Science is based on observation and reproducibility. But when pressed for the reproducible, empirical data that document the claim of a self-created Universe, scientists and philosophers alike are at a loss to produce those data. Perhaps this is why Alan Guth lamented: “In the end, I must admit that questions of plausibility are not logically determinable and depend somewhat on intuition” (1988, 11[2]:76)—which is little more than a fancy way of saying, “I certainly wish this were true, but I could not prove it to you to save my life.” To suggest that the Universe created itself is to posit a self-contradictory position. Sproul addressed this when he wrote:
For something to bring itself into being it must have the power of being within itself. It must at least have enough causal power to cause its own being. If it derives its being from some other source, then it clearly would not be either self-existent or self-created. It would be, plainly and simply, an effect. Of course, the problem is complicated by the other necessity we’ve labored so painstakingly to establish: It would have to have the causal power of being before it was. It would have to have the power of being before it had any being with which to exercise that power (1994, p. 180).

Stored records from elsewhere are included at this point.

Relaxed structures: SrMg2H6

Hydrostatic pressure was applied to SrMg2H6. The atoms and the lattice relaxed at each pressure.

SrMg2H6 (P4/mmm), relaxed in optB86b-vdW (VASP):
{"group": "P4/mmm", "cell": {"a": 3.771, "c": 8.014}, "sites": [["H", "1c", 0.5, 0.5, 0], ["H", "1d", 0.5, 0.5, 0.5], ["H", "4i", 0, 0.5, 0.2131], ["Mg", "2h", 0.5, 0.5, 0.2748], ["Sr", "1a", 0, 0, 0]]}

SrMg2H6 (P4/mmm), relaxed in MS2 (GPAW):
{"group": "P4/mmm", "cell": {"a": 3.78, "c": 7.971}, "sites": [["H", "1c", 0.5, 0.5, 0], ["H", "1d", 0.5, 0.5, 0.5], ["H", "4i", 0, 0.5, 0.2137], ["Mg", "2h", 0.5, 0.5, 0.2741], ["Sr", "1a", 0, 0, 0]]}

SrMg2H6 (P4/mmm), at 4 GPa, relaxed in r2SCAN (our DFT code):
{"group": "P4/mmm", "cell": {"a": 3.669, "c": 7.831}, "sites": [["H", "1c", 0.5, 0.5, 0], ["H", "1d", 0.5, 0.5, 0.5], ["H", "4i", 0, 0.5, 0.2147], ["Mg", "2h", 0.5, 0.5, 0.2764], ["Sr", "1a", 0, 0, 0]]}

SrMg2H6 (P4/mmm), at 4 GPa, relaxed in PBEsol (our DFT code):
{"group": "P4/mmm", "cell": {"a": 3.644, "c": 7.832}, "sites": [["H", "1c", 0.5, 0.5, 0], ["H", "1d", 0.5, 0.5, 0.5], ["H", "4i", 0, 0.5, 0.2105], ["Mg", "2h", 0.5, 0.5, 0.2757], ["Sr", "1a", 0, 0, 0]]}

SrMg2H6 (P4/mmm), at 4 GPa, relaxed in optB86b-vdW (VASP):
{"group": "P4/mmm", "cell": {"a": 3.658, "c": 7.86}, "sites": [["H", "1c", 0.5, 0.5, 0], ["H", "1d", 0.5, 0.5, 0.5], ["H", "4i", 0, 0.5, 0.2141], ["Mg", "2h", 0.5, 0.5, 0.2768], ["Sr", "1a", 0, 0, 0]]}

SrMg2H6 (P4/mmm), at 4 GPa, relaxed in N12 (VASP):
{"group": "P4/mmm", "cell": {"a": 3.631, "c": 7.722}, "sites": [["H", "1c", 0.5, 0.5, 0], ["H", "1d", 0.5, 0.5, 0.5], ["H", "4i", 0, 0.5, 0.2141], ["Mg", "2h", 0.5, 0.5, 0.2758], ["Sr", "1a", 0, 0, 0]]}

SrMg2H6 (P4/mmm), at 4 GPa, relaxed in MS2 (GPAW):
{"group": "P4/mmm", "cell": {"a": 3.669, "c": 7.822}, "sites": [["H", "1c", 0.5, 0.5, 0], ["H", "1d", 0.5, 0.5, 0.5], ["H", "4i", 0, 0.5, 0.2146], ["Mg", "2h", 0.5, 0.5, 0.2759], ["Sr", "1a", 0, 0, 0]]}

SrMg2H6 (P4/mmm), at 4 GPa, relaxed in HSE06 (our DFT code):
{"group": "P4/mmm", "cell": {"a": 3.671, "c": 7.828}, "sites": [["H", "1c", 0.5, 0.5, 0], ["H", "1d", 0.5, 0.5, 0.5], ["H", "4i", 0, 0.5, 0.214], ["Mg", "2h", 0.5, 0.5, 0.2762], ["Sr", "1a", 0, 0, 0]]}

SrMg2H6 (P4/mmm), at 8 GPa, relaxed in r2SCAN (our DFT code):
{"group": "P4/mmm", "cell": {"a": 3.584, "c": 7.71}, "sites": [["H", "1c", 0.5, 0.5, 0], ["H", "1d", 0.5, 0.5, 0.5], ["H", "4i", 0, 0.5, 0.2155], ["Mg", "2h", 0.5, 0.5, 0.2779], ["Sr", "1a", 0, 0, 0]]}

SrMg2H6 (P4/mmm), at 8 GPa, relaxed in PBEsol (our DFT code):
{"group": "P4/mmm", "cell": {"a": 3.556, "c": 7.717}, "sites": [["H", "1c", 0.5, 0.5, 0], ["H", "1d", 0.5, 0.5, 0.5], ["H", "4i", 0, 0.5, 0.2111], ["Mg", "2h", 0.5, 0.5, 0.2775], ["Sr", "1a", 0, 0, 0]]}

SrMg2H6 (P4/mmm), at 8 GPa, relaxed in optB86b-vdW (VASP):
{"group": "P4/mmm", "cell": {"a": 3.573, "c": 7.738}, "sites": [["H", "1c", 0.5, 0.5, 0], ["H", "1d", 0.5, 0.5, 0.5], ["H", "4i", 0, 0.5, 0.2146], ["Mg", "2h", 0.5, 0.5, 0.2783], ["Sr", "1a", 0, 0, 0]]}

SrMg2H6 (P4/mmm), at 8 GPa, relaxed in N12 (VASP):
{"group": "P4/mmm", "cell": {"a": 3.544, "c": 7.613}, "sites": [["H", "1c", 0.5, 0.5, 0], ["H", "1d", 0.5, 0.5, 0.5], ["H", "4i", 0, 0.5, 0.2151], ["Mg", "2h", 0.5, 0.5, 0.2779], ["Sr", "1a", 0, 0, 0]]}

SrMg2H6 (P4/mmm), at 8 GPa, relaxed in MS2 (GPAW):
{"group": "P4/mmm", "cell": {"a": 3.584, "c": 7.703}, "sites": [["H", "1c", 0.5, 0.5, 0], ["H", "1d", 0.5, 0.5, 0.5], ["H", "4i", 0, 0.5, 0.2153], ["Mg", "2h", 0.5, 0.5, 0.2775], ["Sr", "1a", 0, 0, 0]]}

SrMg2H6 (P4/mmm), at 8 GPa, relaxed in HSE06 (our DFT code):
{"group": "P4/mmm", "cell": {"a": 3.584, "c": 7.708}, "sites": [["H", "1c", 0.5, 0.5, 0], ["H", "1d", 0.5, 0.5, 0.5], ["H", "4i", 0, 0.5, 0.2145], ["Mg", "2h", 0.5, 0.5, 0.2777], ["Sr", "1a", 0, 0, 0]]}

SrMg2H6 (P4/mmm), at 12 GPa, relaxed in r2SCAN (our DFT code):
{"group": "P4/mmm", "cell": {"a": 3.514, "c": 7.609}, "sites": [["H", "1c", 0.5, 0.5, 0], ["H", "1d", 0.5, 0.5, 0.5], ["H", "4i", 0, 0.5, 0.216], ["Mg", "2h", 0.5, 0.5, 0.279], ["Sr", "1a", 0, 0, 0]]}

SrMg2H6 (P4/mmm), at 12 GPa, relaxed in PBEsol (our DFT code):
{"group": "P4/mmm", "cell": {"a": 3.485, "c": 7.622}, "sites": [["H", "1c", 0.5, 0.5, 0], ["H", "1d", 0.5, 0.5, 0.5], ["H", "4i", 0, 0.5, 0.2115], ["Mg", "2h", 0.5, 0.5, 0.2789], ["Sr", "1a", 0, 0, 0]]}

SrMg2H6 (P4/mmm), at 12 GPa, relaxed in optB86b-vdW (VASP):
{"group": "P4/mmm", "cell": {"a": 3.504, "c": 7.636}, "sites": [["H", "1c", 0.5, 0.5, 0], ["H", "1d", 0.5, 0.5, 0.5], ["H", "4i", 0, 0.5, 0.215], ["Mg", "2h", 0.5, 0.5, 0.2795], ["Sr", "1a", 0, 0, 0]]}

SrMg2H6 (P4/mmm), at 12 GPa, relaxed in N12 (VASP):
{"group": "P4/mmm", "cell": {"a": 3.474, "c": 7.526}, "sites": [["H", "1c", 0.5, 0.5, 0], ["H", "1d", 0.5, 0.5, 0.5], ["H", "4i", 0, 0.5, 0.2153], ["Mg", "2h", 0.5, 0.5, 0.2794], ["Sr", "1a", 0, 0, 0]]}

SrMg2H6 (P4/mmm), at 12 GPa, relaxed in MS2 (GPAW):
{"group": "P4/mmm", "cell": {"a": 3.514, "c": 7.604}, "sites": [["H", "1c", 0.5, 0.5, 0], ["H", "1d", 0.5, 0.5, 0.5], ["H", "4i", 0, 0.5, 0.2159], ["Mg", "2h", 0.5, 0.5, 0.2789], ["Sr", "1a", 0, 0, 0]]}

SrMg2H6 (P4/mmm), at 12 GPa, relaxed in HSE06 (our DFT code):
{"group": "P4/mmm", "cell": {"a": 3.514, "c": 7.609}, "sites": [["H", "1c", 0.5, 0.5, 0], ["H", "1d", 0.5, 0.5, 0.5], ["H", "4i", 0, 0.5, 0.2149], ["Mg", "2h", 0.5, 0.5, 0.2789], ["Sr", "1a", 0, 0, 0]]}

SrMg2H6 (P4/mmm), at 16 GPa, relaxed in r2SCAN (our DFT code):
{"group": "P4/mmm", "cell": {"a": 3.456, "c": 7.522}, "sites": [["H", "1c", 0.5, 0.5, 0], ["H", "1d", 0.5, 0.5, 0.5], ["H", "4i", 0, 0.5, 0.2164], ["Mg", "2h", 0.5, 0.5, 0.28], ["Sr", "1a", 0, 0, 0]]}

SrMg2H6 (P4/mmm), at 16 GPa, relaxed in PBEsol (our DFT code):
{"group": "P4/mmm", "cell": {"a": 3.426, "c": 7.541}, "sites": [["H", "1c", 0.5, 0.5, 0], ["H", "1d", 0.5, 0.5, 0.5], ["H", "4i", 0, 0.5, 0.2117], ["Mg", "2h", 0.5, 0.5, 0.2801], ["Sr", "1a", 0, 0, 0]]}

SrMg2H6 (P4/mmm), at 16 GPa, relaxed in optB86b-vdW (VASP):
{"group": "P4/mmm", "cell": {"a": 3.445, "c": 7.55}, "sites": [["H", "1c", 0.5, 0.5, 0], ["H", "1d", 0.5, 0.5, 0.5], ["H", "4i", 0, 0.5, 0.2153], ["Mg", "2h", 0.5, 0.5, 0.2805], ["Sr", "1a", 0, 0, 0]]}

SrMg2H6 (P4/mmm), at 16 GPa, relaxed in N12 (VASP):
{"group": "P4/mmm", "cell": {"a": 3.417, "c": 7.443}, "sites": [["H", "1c", 0.5, 0.5, 0], ["H", "1d", 0.5, 0.5, 0.5], ["H", "4i", 0, 0.5, 0.2156], ["Mg", "2h", 0.5, 0.5, 0.2802], ["Sr", "1a", 0, 0, 0]]}

SrMg2H6 (P4/mmm), at 16 GPa, relaxed in MS2 (GPAW):
{"group": "P4/mmm", "cell": {"a": 3.456, "c": 7.52}, "sites": [["H", "1c", 0.5, 0.5, 0], ["H", "1d", 0.5, 0.5, 0.5], ["H", "4i", 0, 0.5, 0.2163], ["Mg", "2h", 0.5, 0.5, 0.28], ["Sr", "1a", 0, 0, 0]]}

SrMg2H6 (P4/mmm), at 16 GPa, relaxed in HSE06 (our DFT code):
{"group": "P4/mmm", "cell": {"a": 3.455, "c": 7.524}, "sites": [["H", "1c", 0.5, 0.5, 0], ["H", "1d", 0.5, 0.5, 0.5], ["H", "4i", 0, 0.5, 0.2152], ["Mg", "2h", 0.5, 0.5, 0.2799], ["Sr", "1a", 0, 0, 0]]}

The Universe is not eternal or self-created. Rather, it was created—which implies a Creator. That Creator is not the Big Bang, or any permutation of it. John Gribbin summarized our view on this matter when he wrote: “Perhaps cosmologists have been charging up a blind alley for the past quarter of a century, and there never was a big bang at all” (1986, 110[1511]:30). Yes, Dr. Gribbin, they have. And no, there wasn’t.